Faced with a choice between Ó Briain's over-exposure and Kitson's indie acclaim, it would be easy to see why O'Doherty might try for a slice of the Difficult Theatre action.

That is, of course, if she had any real intention of doing so. For it's no secret that The Telescope is not a sincere venture into dramatic territory, but O'Doherty's latest attempt yet at what she calls "high-concept stupidity." Like her previous adventures, Monster of the Deep 3D and What is Soil Erosion?, the idea is to begin with an outlandish or obscure premise, then veer sharply off course. 

At its heart is her inability to keep a straight face in the presence of earnest performance. It is inspired partly by friends in the Difficult Theatre business, partly by the acting classes she suffered as a teenager. 

"I had to do a monologue from Sweet Bird of Youth," she recalls, "and I'm not saying Tennessee Williams is bad at all—he's very good—but I was 14 and I had to do a monologue about getting an abortion. I could not have been more ill-equipped to do something like that.

"I got quite a talking to from my teacher. He was like: 'You have to do it. You have to do it properly.'"

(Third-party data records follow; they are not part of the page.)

When MgScCu$_{2}$ in Fm$\bar{3}$m, No. 225 (-1% biaxial strain in the (111) plane) is calculated with r2SCAN meta-GGA, the lowest optical phonon frequency at Γ (imaginary shown as negative) is 95.02 cm^-1.

We ran r2SCAN+D3(BJ) on TiSnS$_{2}$Se$_{2}$ in P$\bar{3}$m1, No. 164 and found that its lowest optical phonon frequency at Γ (imaginary shown as negative) is 24.51 cm^-1.

We ran DFT (PBEsol) on RbCd$_{4}$P$_{2}$As in R$\bar{3}$m, No. 166 (+1.5% biaxial strain in the (0001) plane, other dimensions held) and found that its lowest optical phonon frequency at Γ (imaginary shown as negative) is 33.92 cm^-1.

We ran PET-OMAD-S+D3(BJ) (machine-learned potential) on BSeCl in Amm2, No. 38 (-1% uniaxial strain along [010]) (remark: doubtful: it relaxed to a cell whose proportions differ from the given one's by over 8%) and found that its lowest optical phonon frequency at Γ (imaginary shown as negative) is 75.68 cm^-1.

When ordered AgGa$_{1.5}$Al$_{1.5}$ in R32, No. 155 is calculated with HSE06 hybrid DFT, the lowest optical phonon frequency at Γ (imaginary shown as negative) is 53.02 cm^-1.

We ran PET-OMat-S (machine-learned potential) on V2Mn in I4/mmm and found that its lowest optical phonon frequency at Γ (imaginary shown as negative) is 225.7 cm^-1.

When SrMgYWO$_{6}$ in Cm, No. 8 is calculated with MACE-MPA-0 (machine-learned potential), the lowest optical phonon frequency at Γ (imaginary shown as negative) is 99.69 cm^-1.

When Ta$_{4}$Cr in R$\bar{3}$m, No. 166 is calculated with MACE-MPA-0 (machine-learned potential), the lowest optical phonon frequency at Γ (imaginary shown as negative) is 109.5 cm^-1.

First-principles data

Nb2CrMn (Fm-3m)
functional: hybrid DFT (HSE06)
enthalpy of formation: 0.54 eV per atom

VTa3C3Si (R3m)
functional: SG4
density of states N(E) averaged over approximately E_F ± 0.2 eV: 0.535 states/eV per atom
Simulation summary

- K2Ca2(CO3)3 (space group R3, no. 146): HSE calculated band gap Eg 6.85 eV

* RbCl (space group R3m): HSE06+BSE Eb (lowest direct exciton) 1.050 eV, photon energy of the first optically allowed exciton resonance 4.957 eV, 589 nm refractive index with excitonic contributions included 1.680 [experimental value: RbCl (Fm-3m): refractive index 1.494 (powder, at 589 nm, grain immersion in white light)]
* BiPO₄ (space group I4₁/amd): HSE06+BSE Eb (lowest direct exciton) 0.641 eV, photon energy of the first optically allowed exciton resonance 5.452 eV, onset of the high-absorption region (α ≥ 10/μm) 5.223 eV, reflectance at 589 nm 12.99 %, RI at 589 nm 2.127
* C₆H₁₆ClN (space group P31c), at 0.5 GPa: HSE06+BSE Eb (lowest direct exciton) 1.512 eV, photon energy of the first optically allowed exciton resonance 6.015 eV, 589 nm refractive index with excitonic contributions included 1.697
* NaLiGeTeO6 (space group R3), -2% biaxial strain in the (0001) plane: G0W0+BSE Eb (lowest direct exciton) 1.219 eV, photon energy of the first optically allowed exciton resonance 5.599 eV, 589 nm refractive index with excitonic contributions included 1.778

{"compound": "AlIn₄As₂Sb₃", "space_group": "Cm", "method": "vdW-DF2", "remark": "doubtful: it includes the strain energy of another functional's geometry", "energy of mixing from In5As2Sb3 and Al5As2Sb3 in the Cm structure [meV/atom]": 7.189}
compound & symmetry & measured & functional & result \\
\hline
KLaC$_{2}$O$_{6}$ & Pmn2$_{1}$ & - & PBEsol & lattice constant a 5.114 Å; lattice constant b 6.404 Å; lattice constant c 8.283 Å; density 3.648 g/cm³; mean distance to the nearest neighbour 1.551 Å; mean distance from C to its 3 nearest neighbours 1.295 Å \\
tin diselenide & I-42d & SnSe2 (CdI2 type, P-3m1): smallest direct gap = 1.97 eV (single crystal, 77 K, allowed direct transitions, optical absorption edge) & PBE & calculated smallest direct gap 1.308 eV \\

Simulation summary

Crystal & Symmetry & Method & Result \\
\hline
SrPd5 & P6/mmm & r2SCAN meta-GGA & ratio of the second-greatest to the greatest of the three principal plasma energies 0.81; share of sunlight that a flat surface absorbs 35 %; transmittance of daylight through a film 10 nm thick 27 %; plasmonic quality −ε1/ε2 at 633 nm 0.51; reflectance at 633 nm 63 %; contrast of the reflectance between polarisations at 633 nm 7 points \\
Y4Ga4O11 & P1 & r2SCAN meta-GGA & volume 11.7 Å³/atom \\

DFT results

According to MN12-SX, MnFeAl$_{2}$ (P4/mmm) has a density of electronic states g(E) within roughly 0.2 eV on either side of the Fermi level of 0.293 states/eV per atom, a spin polarization near the Fermi level of -21.38 % and a maximum local spin moment of 3.262 Bohr magnetons.
At the AM05 level, beta1-Cu$_{3}$Al (Fm$\bar{3}$m) shows a density of electronic states g(E) within roughly 0.2 eV on either side of the Fermi level of 0.265 states/eV per atom and an average electron speed at the Fermi level of 11.80 10⁵ m/s.
At the LAK level, L12 TaCo$_{3}$ (+2.4% biaxial strain in the (111) plane, other dimensions held) shows a density of electronic states g(E) within roughly 0.2 eV on either side of the Fermi level of 0.675 states/eV per atom, an average electron speed at the Fermi level of 2.707 10⁵ m/s, a strain-induced change in total energy of 25.23 meV atom⁻¹ and an average in-plane stress (tensile positive) of 13.02 GPa.
According to HSE06 hybrid DFT, LaRuBN (P4/nmm) has a density of electronic states g(E) within roughly 0.2 eV on either side of the Fermi level of 0.327 states/eV per atom.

Now free of adolescent self-consciousness, she's still not able to take these things seriously. Not that she's out to attack anyone – she respects both the serious drama she bungles and the mainstream comedy of her show's "standup factory" backstory. As ever, the only butt of the joke is her. 

Incredibly, the set-up for The Telescope is based very much on a real-life Fringe nightmare. Last year's What is Soil Erosion? hinged precariously on some 85 technical cues, and so when a stand-in tech turned up to cover for the usual guy, the gremlins readied to pounce.

"During the finale the tech just stopped the video," she says. "It was the sound and the vision for the entire finale and so everybody thought it was a joke. And he just turned the lights on and was like: 'I can't get it going again'. 

"It was incredibly awkward because I just had to say that that was the end of the show. And people still thought: 'Oh, we get it. This is just a really intense joke.' And I was like: 'Nope. Not a joke… OK, so… that's it. You have to go now… sorry.'"

And so here she is, having taken that horror and made it her own. She derives great comedy from bad theatre. She trips up like a consummate pro.